A month ago, as a friend and I were talking about femininity, she asked me “doesn’t it bother you a bit to have such hairy legs?” (I hear this often)
“I don’t remove the hair unless I have a partner. I like to feel a man’s touch on my bare skin, I feel it more. It doesn’t bother me otherwise, why, does it bother you? Don’t look if you don’t like it! ” I replied.
“You should do it for yourself, not for someone else,” she commented.
It’s been a while since I’ve had a partner and femininity is something I’ve been really focusing on increasing gradually in my life. There’s something very feminine about smooth legs I admit.
“You’re absolutely right!” I responded, feeling rather silly and immature for denying myself something that actually did bother me a little time to time when I’d see my legs hairier than other men’s actually. I didn’t feel completely feminine because of it. It takes a good 2 months for the hair to fully grow in before I can wax because shaving is not an option for me. If it wasn’t so expensive and if I had the time I may consider doing laser hair removal one day.
“Dressing feminine and more elegantly is so common here in Italy and in most of Europe.
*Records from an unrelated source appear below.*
Estimates only: a machine-learned model predicted what each named method would give, and no value below is a calculation or measurement. Some random noise has been added.

Based on ML-HSE06, the neutral-pair binding energy (positive when the pair is more stable than its separate neutral parts) for an interstitial B atom as a nearest neighbour of one W atom in an interstitial position in SiGe is estimated at 1.9 eV.
In the case of the Ru interstitial directly beside a single Pd atom replacing Ge in Ge, the binding energy (separated minus paired, all defects neutral) from ML-HSE06 is 1.3 eV.
The ML-HSE06 value of the defect-defect binding energy for SiGe (F-43m) containing Mg substituting for Ge and W occupying one Si site as nearest neighbours (remark: all defects neutral) is about 1.9 eV.
The ML-r2SCAN result for the bulk-to-interface transfer energy (dopant energy at the best interface site minus that in the semiconductor) of the Sb-on-Si substitution at the interface of Ni3Ge (Cu3Au type) on Si(001) (remark: an idealized interface) is -1.0 eV.
The ML-HSE06 defect-defect binding energy for the nearest-neighbour configuration of Ni substituting for Ge and the S-on-Ge substitution in Ge (Fd-3m) (remark: all defects neutral) is 2.0 eV.
Question: For NiAl(110) deposited over N at an areal density of 11.5 nm^-2 on FeB-type TiB(101) (remark: not checked against measurements), what is the work of adhesion (energy per area to part the interface into relaxed surfaces, leaving the impurity where the energy is lower) in ML-r2SCAN? Answer: 2.0 J/m2.
The predicted relaxed work of separation (cost per unit area of detaching the film, with the impurity on the more favourable face) for B-ended TaB2(0001) (aluminium diboride structure) covered first with Mg at 13.9 atoms per nm² and then with Al(111) (remark: this method has passed no lab check, and failed one on pairs that react), using ML-r2SCAN+rVV10, is 2.12 J/m2.
For the interstitial trapping energy (energy before capture minus energy after, neutral charge states throughout) for an extra Cr atom between lattice sites attached to the Al2V complex in Ge (Fd-3m), the ML-HSE06 value is about 3.0 eV.
[ML-HSE06] The pair stabilization energy (energy saved by combining two neutral defects into a neutral complex) for Br at a site normally held by O and the Cl-on-O substitution side by side in Sc2O3 is -0.13 eV.

Estimates for ideal, clean interfaces

At the estimated r2SCAN+rVV10 level, tetragonal HfH<sub>2</sub>(101) on top of cubic HgPo(110) shows an interface separation energy of 1.7 J m-2.

According to estimated r2SCAN+rVV10, cubic Ir<sub>2</sub>P(100) on top of cubic Nb(110) has an interface separation energy of 6.7 J m-2.

According to estimated r2SCAN+rVV10, Ni(111) on C-ended W2C(110) (ζ-Fe2N structure) (remark: this method has passed no lab check, and failed one on pairs that react) has a work of interfacial separation per unit area of 3.5 J m-2.

At the estimated r2SCAN+rVV10 level, tetragonal Sn(100) on top of orthorhombic BaBr<sub>2</sub>(001) (remark: this method failed a lab check: work of separation) shows an interface separation energy of 0.4 J m-2.

According to estimated r2SCAN+rVV10, Pnma CaTiO3(001) on Pnma CaSnO3(001) has an interface separation energy of 3 J m-2.

According to estimated r2SCAN+rVV10, TaN(10-10) (P-6m2) on top of tetragonal Pr<sub>2</sub>O<sub>2</sub>Te(101) (remark: this method failed a lab check: work of separation) has an interface separation energy of 0.9 J m-2.

According to estimated r2SCAN+rVV10, orthorhombic HfSi(210) on top of hexagonal Nb<sub>5</sub>N<sub>6</sub>(10-10) has an interface separation energy of 3.3 J m-2.

According to estimated r2SCAN+rVV10, cubic Fe(100) on top of orthorhombic V<sub>3</sub>B<sub>4</sub>(001) has an interface separation energy of 4.8 J m-2.

According to estimated r2SCAN+rVV10, cubic NdCd(110) on top of tetragonal BaTiO<sub>3</sub>(100) (remark: this method failed a lab check: work of separation) has an interface separation energy of 2.4 J m-2.

At the estimated r2SCAN+rVV10 level, cubic ErNiSb(110) on top of cubic InAs(110) shows an interface separation energy of 1.8 J m-2.

At the estimated r2SCAN+rVV10 level, cubic HfW<sub>2</sub>(100) on top of tetragonal Nb<sub>3</sub>Si<sub>2</sub>(100) shows an interface separation energy of 4.8 J m-2.

At the estimated r2SCAN+rVV10 level, tetragonal Ni<sub>2</sub>B(211) on top of tetragonal PrOI(001) (remark: this method failed a lab check: work of separation) shows an interface separation energy of 0.4 J m-2.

The numbers that follow are not calculations or measurements: all are machine-learned estimates of what the specified method would give. Some random noise has been added.

According to ML-r2SCAN, the interface segregation energy (referenced to the dopant inside the semiconductor, negative if the best interface site attracts it) for interstitial N in the interfacial region of amorphous CaO/Si(001) (remark: an idealized interface; a learned potential made the glass) equals -1.22 eV.
With exchange and correlation described by ML-r2SCAN, the interfacial dopant segregation energy for the Pt_i defect at an interface site in the WN (WC type)/Si(110) stack (remark: an idealized interface) is -0.71 eV.
The value we adopt for the ML-r2SCAN interface segregation energy (lowest-energy interface site minus semiconductor bulk site) of the Pd_i defect at the interface of Ge(111) with an overlayer of WNi4 (remark: an idealized interface) is -1.83 eV.
The best-site segregation energy (interface minus semiconductor interior) that ML-r2SCAN assigns to the Ti/SiGe(001) heterointerface hosting Sn at a site normally held by Si (remark: an idealized interface) is 0.1 eV.
For the interfacial dopant segregation energy of one Mg atom in place of a host Ge atom at the interface of Ge(110) with an overlayer of Zr3Si2 (U3Si2 type) (remark: an idealized interface), ML-r2SCAN yields -1.65 eV.
Next is Cu at an interstitial site at the interface between GdSi (FeB type) and Si(110) (remark: an idealized interface), where ML-r2SCAN puts the segregation energy (energy change on moving the dopant from inside the semiconductor to its most stable interface site) at about -1.3 eV.
Estimated interfacial dopant segregation energy for substitutional Bi on the Si site at the buried interface of amorphous B0.9Hf0.1O1.55-covered Si(001) (remark: an idealized interface; a learned potential made the glass) (ML-r2SCAN): -0.58 eV.
System: the Nb3Ge/Si(111) heterointerface hosting Fe at an interstitial site (remark: an idealized interface); functional: ML-r2SCAN; interfacial dopant segregation energy: -2.6 eV.
With the ML-r2SCAN functional, the dopant segregation energy (best interface site relative to the semiconductor interior, negative if the interface is preferred) for a single Pd interstitial at the junction of Sr and Si(001) (remark: an idealized interface) works out to -2.0 eV.
If you need the bulk-to-interface segregation energy for an extra Sc atom between lattice sites sitting between the WC film and the Si(111) surface (remark: an idealized interface), ML-r2SCAN gives -0.9 eV.
Applied to an interface between amorphous SiO1.22N0.52 and SiGe(001) containing the Mo interstitial (remark: an idealized interface; a learned potential made the glass), ML-r2SCAN gives the dopant segregation energy (positive if the dopant prefers the semiconductor interior to every interface site) as -0.9 eV.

Doris you’re so beautiful and very masculine at times, but I’ve seen you very feminine and it really suites you. Don’t you think it’s time to embrace that, empower yourself with that energy and not just do things internally to enhance it but externally as well? Come on Doris, a little more elegant clothing, more emphasis on your hygiene and for God’s sake wax your legs!” I burst into laughter when she said this to me, while walking the streets of Torino, Italy a year ago with a very close and feminine friend of mine. I have heard this over and over again and I have noticed that except in my hippie communities, where most people are searching for themselves, not sure of themselves and seeking for guidance outside of themselves, almost every woman I meet has smooth hairless legs.
Sometimes I took pride in leaving my legs hairy, in spite of all these women. I felt empowered because I didn’t remove that which is naturally given to me. I admit though, that my initial reason for not wanting to express myself through these external ways of femininity is because of my natural inner rebellion. Since as long as I can remember, I often did the opposite of what I was told or what society taught. Check out the pictures in this blog of when I was younger. I could play both masculine and feminine and liked both, especially the masculine at the time. I knew I had the feminine “goods” but so did many other girls and although they really embraced it and expressed it so well, I thought I’d be different and restrict myself more.
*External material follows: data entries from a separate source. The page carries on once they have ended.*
Rough figures, taken from calculations and perturbed at random.

We report the approximate r²SCAN E_bind for Ge_Zr× + Hf_Zr× → (Ge_Zr–Hf_Zr)× (positive means attraction) for a germanium–hafnium defect pair (GeZr–HfZr) in monoclinic O₂Zr (No. 14) as about 0.11 eV.
The predicted E_bind for Al_C′ + Si_C× → (Al_C–Si_C)′ (positive means attraction) for an aluminum–silicon defect pair (AlC–SiC) in diamond (C), using approximate r²SCAN, is -3.9 eV.
For an aluminum–aluminum defect pair (AlC–AlC) in C (No. 227), the E_bind for Fermi energy at the conduction band edge (positive means attraction) at the approximate HSE06 level of theory is -3.85 eV.
For the E_bind for Fermi energy at the conduction band edge (positive means attraction) of a phosphorus–titanium defect pair (PSi–TiHf) in zircon-type HfO₄Si (remark: P_Si–Ti_Hf(-5) may not be converged; some electrons of P_Si(-5) may be the host's own; P_Si(-5) may not be converged), approximate HSE06 yields -0.9 eV.
Entry for a titanium–yttrium defect pair (TiHf–YZr) in ordered Hf₀.₅Zr₀.₅O₂ (No. 7, ordered alloy phase) (remark: the host may rearrange around Ti_Hf–Y_Zr(+1)): approximate HSE06 E_bind for Ti_Hf• + Y_Zr× → (Ti_Hf–Y_Zr)• (positive means attraction) = about 0.66 eV.
In place of calculations or measurements, all entries below give a machine-learned model's estimate of what the named method would yield. Some random noise has been added.

The entry for niobium at an interstitial site bound to a vacancy with one Se on neighbouring lattice sites in diamond cubic Si (Fd-3m) records the estimated HSE interstitial trapping energy (energy before capture minus energy after, neutral charge states throughout) as 3.3 eV.
According to estimated r²SCAN, the segregation energy (negative when the best interface site is more stable than a site inside the semiconductor) for boron on a host lattice site at the buried interface of a-Sc0.9Al0.1O1.5-covered Si(100) (remark: an idealized interface; a learned potential made the glass) equals -0.5 eV.
The estimated HSE number for the complex binding energy for neutral pair from neutral constituents (positive if bound) of Mn at an interstitial site neighboring Hf on the Si site in 4H-carborundum is 0.66 eV.
The relaxed adhesion energy (work per area to split the interface, minimized over which surface keeps the impurity) obtained with estimated r²SCAN+rVV10 for the interface between In(101) and HfN(001) containing 8.0 atoms/nm² of fluorine (remark: this method has passed no lab check, and failed one on pairs that react) is 1.0 J/m².
For the pair binding energy (positive means attraction) for neutral defects for a defect pair of an oxygen self-interstitial and an oxygen self-interstitial (O_i–O_i) in rutile titanium dioxide, the estimated HSE value is 0.0 eV.
Applied to the Ir2Si (Co2Si type)/Si(111) heterointerface hosting substitutional arsenic on the Si site (remark: an idealized interface), estimated r²SCAN gives the interfacial segregation energy as -0.9 eV.
Method: estimated r²SCAN+rVV10; property: separation energy per unit area (after relaxation, impurity kept on the side that minimizes the energy); structure: Bi(0001) on YB6(111) with an amount of phosphorus equivalent to 2.14 ML where the two meet (remark: this method has passed no lab check, and failed one on pairs that react); value: 0.4 J/m².
Turning to the Ta3Sn/Si(110) interface with interstitial titanium (remark: an idealized interface), the estimated r²SCAN segregation energy (minimum dopant energy over interface sites minus its energy within the semiconductor) amounts to -2.2 eV.
If estimated HSE is used for the $\mathrm{Pd_{La}}$–$\mathrm{Va_{La}}$ pair in A-La$_2$O$_3$, the resulting binding energy (positive if they attract) (between neutral defects) is -0.6 eV.
Density functional theory with estimated r²SCAN puts the best-site segregation energy for nitrogen on a host lattice site where a-Y2O3 meets Si(100) (remark: an idealized interface; a learned potential made the glass) at -1.9 eV.
With estimated HSE, the E<sub>bind</sub> (positive means attraction) for neutral pair from neutral constituents for Pd on Ge's site next to interstitial W in zinc-blende SiGe (F-43m, an ordered alloy) is 1.8 eV.
Estimated r²SCAN+rVV10 predicts the work of separation (relaxed, with the impurity staying on whichever surface gives the lower energy) for the W(110)/polar orthorhombic hafnia-type HfO2(210) interface with hydrogen at a dose of 7.9e14 cm^-2 (remark: this method failed a lab check: a work of adhesion's change between two substrates) to be about 1.3 J/m².
Estimated HSE puts the Eb (neutral defects, positive if bound) for the complex formed by an interstitial manganese atom and indium on a lattice site in elemental silicon at about 1.48 eV.
The estimated HSE number for the association energy for neutral pair from neutral constituents (positive if bound) of Si_As–S_As in cubic boron monoarsenide is 1.74 eV.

These self created stories and restrictions are apart of my past and thanks to them I am where I am today. Sometimes I don’t do what I want, when and where at my time in my way and it’s grand and all but I no longer want it to be this way. I have been enjoying a little more structure and routine gradually this year and I admit I miss it and yearn for it. I worked both smart and at times “hard” to get to where I am today but in a different way than the institutionalized way. I did it by travelling and traveling can be tedious and strenuous in different ways. It’s easy but also not at the same time. It’s simple yet complex.